Some of my favorite classic spots for a cafe crème nursed while reading a paper and observing the blustery conditions outside include the Cafe La Fourmi at metro Pigalle, any of the nice terraced cafes that line pedestrian-only thoroughfares such as Rue Montorgeuil (metro: Etienne Marcel) or Rue Daguerre (Metro: Denfert Rochereau), Au Chat Noir (76 rue Jean-Pierre Rimbaud; Metro Parmentier), Cannibale Cafe (pictured above; 93 Rue JP Rimbaud; Metro Couronnes), and Cafe Brebant, a sumptuous old brasserie in the bustling Grands Boulevards area (Metro:Richelieu-Drouot). I also list a few others in a piece I wrote on literary haunts in Paris, here.
If you’re a coffee snob– I mean aficionado, ehem– see our guide to some of the better new places in the capital for superb brews, from espresso to pour-overs. They’re not necessarily the most “ambient” places, but you’re less likely to be confronted with a burned, sludgy espresso that bites you back at one of these.
For those who prefer tea and all its fanfare, try the Mariage Frères tearoom in the Marais for tradition and pomp (30 Rue du Bourg Tibourg, Metro Hotel de Ville); for something a bit cozier and more relaxed, I like Sesame near the Canal St-Martin (51 quai de Valmy; Metro Republique): its cheery red exteriors and North-American style lack of formality are a nice change of speed.
Also see our guide to cafés favored by today’s writers in Paris: places where settling in with a notebook and pen or laptop are welcomed (and inspiring). Then peruse this piece on the best places for afternoon tea in Paris here.
A Stroll From the Canal-St Martin to the Parc de la Villette

Whenever I’m in Paris during the winter, I have a few habitual strolls, as you’ve no doubt gathered by now. One of these stretches from the banks of the Canal St-Martin, with its cafes, boutiques and restaurants, graceful metallic green bridges and funny old lock systems, all the way up to the Parc and Cité de la Villette.
The latter is an ultra-modern, massive complex with odd thematic gardens (good for kids) and a giant geodesic dome, museum dedicated to science and industry and another to the history of music; a bookstore, cafes and restaurants, etc.

I generally start the walk at Métro Republique, where the canal-side area begins a couple blocks eastward. This was formerly a working-class area that accommodated the industrial shippers that used the canal system as a thoroughfare. It’s absurdly photogenic, which is why painters such as Alfred Sisley loved it as a subject.
You may want to stop for a coffee, lunch or glass of wine somewhere along the way as you head north. The Hotel du Nord, which was the subject of an eponymous film from Marcel Carné, is a local favorite (and one of mine, too).

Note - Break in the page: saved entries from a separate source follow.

We ran DFT-HSE06 on Sn2SeS3 in R-3m, No. 166 (biaxially strained by +2.4% in the (0001) plane) and found that its theoretical energy band gap is 1.53 eV.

First-principles data

Ba2BiCl (R-3m) by r2SCAN+rVV10 => hole mass (in the ab plane) 1.4 m_e, hole mass (along c) 2.7 m_e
Calculated properties

DFT-r2SCAN run on monoclinic Sr2Ni6Sn in C2/m, -0.5% uniaxial strain along [100] finished: longest center-to-vertex distance in the Ni coordination polyhedron = 2.994 Å, mean transverse strain ε_trans = 0.154 %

Calculated properties

Mg2Zn2TeSe3 [Fmm2]
functional: DFT (PBE)
length of lattice vector a: 8.435 Å
b: 8.474 Å
lattice parameter c: 12.00 Å
ρ: 4.212 g/cc
average nearest-neighbor distance ⟨dNN⟩: 2.549 Å
distance from zinc to the closest atom in its first coordination shell: 2.500 Å

Co4Ni3Cu [Pmmm], -3% uniaxial strain along [010]
functional: DFT-LDA
length of lattice vector a: 3.438 Å
b: 3.407 Å
lattice parameter c: 6.880 Å
ρ: 9.794 g/cc
average nearest-neighbor distance ⟨dNN⟩: 2.408 Å
distance from cobalt to the closest atom in its first coordination shell: 2.399 Å

Hf2ZrTiO8 [P-42m]
functional: DFT (PBE)
length of lattice vector a: 5.079 Å
lattice parameter c: 5.092 Å
ρ: 7.890 g/cc
average nearest-neighbor distance ⟨dNN⟩: 2.005 Å
distance from zirconium to the closest atom in its first coordination shell: 2.119 Å
distance from Zr to its farthest first-shell neighbor: 2.334 Å

HfZr3S2Se6 [Pm], +1.5% uniaxial strain along [010]
functional: PBE+D3(BJ)
length of lattice vector a: 6.391 Å
b: 3.763 Å
lattice parameter c: 11.96 Å
ρ: 5.718 g/cc
average nearest-neighbor distance ⟨dNN⟩: 2.613 Å
distance from hafnium to the closest atom in its first coordination shell: 2.544 Å

Mn4GaAlB4 [C2/m], +1.5% isotropic strain within the (010) plane
functional: DFT (PBE)
length of lattice vector a: 5.879 Å
b: 5.640 Å
lattice parameter c: 5.871 Å
ρ: 6.339 g/cc
average nearest-neighbor distance ⟨dNN⟩: 2.028 Å
distance from gallium to the closest atom in its first coordination shell: 2.375 Å

Ta3Nb3Ga2 [Pmm2], -1% [100] uniaxial strain
functional: DFT (PBEsol)
length of lattice vector a: 5.017 Å
b: 5.195 Å
lattice parameter c: 5.144 Å
ρ: 11.90 g/cc
average nearest-neighbor distance ⟨dNN⟩: 2.600 Å
distance from niobium to the closest atom in its first coordination shell: 2.483 Å

CsHgAs3O6 [R3]
functional: r2SCAN meta-GGA
length of lattice vector a: 9.802 Å
lattice parameter c: 7.964 Å
ρ: 4.919 g/cc
average nearest-neighbor distance ⟨dNN⟩: 1.906 Å
distance from oxygen to the closest atom in its first coordination shell: 1.681 Å
distance from O to its farthest first-shell neighbor: 1.824 Å

TaWS4 [Cm], +1.2% [100] uniaxial strain
functional: PBE+D3(BJ)
length of lattice vector a: 12.19 Å
b: 3.225 Å
lattice parameter c: 11.21 Å
ρ: 7.531 g/cc
average nearest-neighbor distance ⟨dNN⟩: 2.428 Å
distance from tungsten to the closest atom in its first coordination shell: 2.407 Å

Eventually, you’ll have to cross a major thoroughfare at the Stalingrad or Jaures metro stations, at which point you’ll find yourself at the Bassin de la Villette. This is a continuation of the canal system, but the waterway widens here. If, until fairly recently, the area was all but abandoned and infamous as a preferred place of business for drug dealers, all that changed a few years ago with the opening of two major new cinemas, MK2 Quai de Loire and Mk2 Quai de Seine, built on opposite sides of the water, facing each other.
You can take one of the cinema’s tiny white boats across the water if you buy a movie ticket from either. These are two more of my favorite cinemas in the city, on a side note.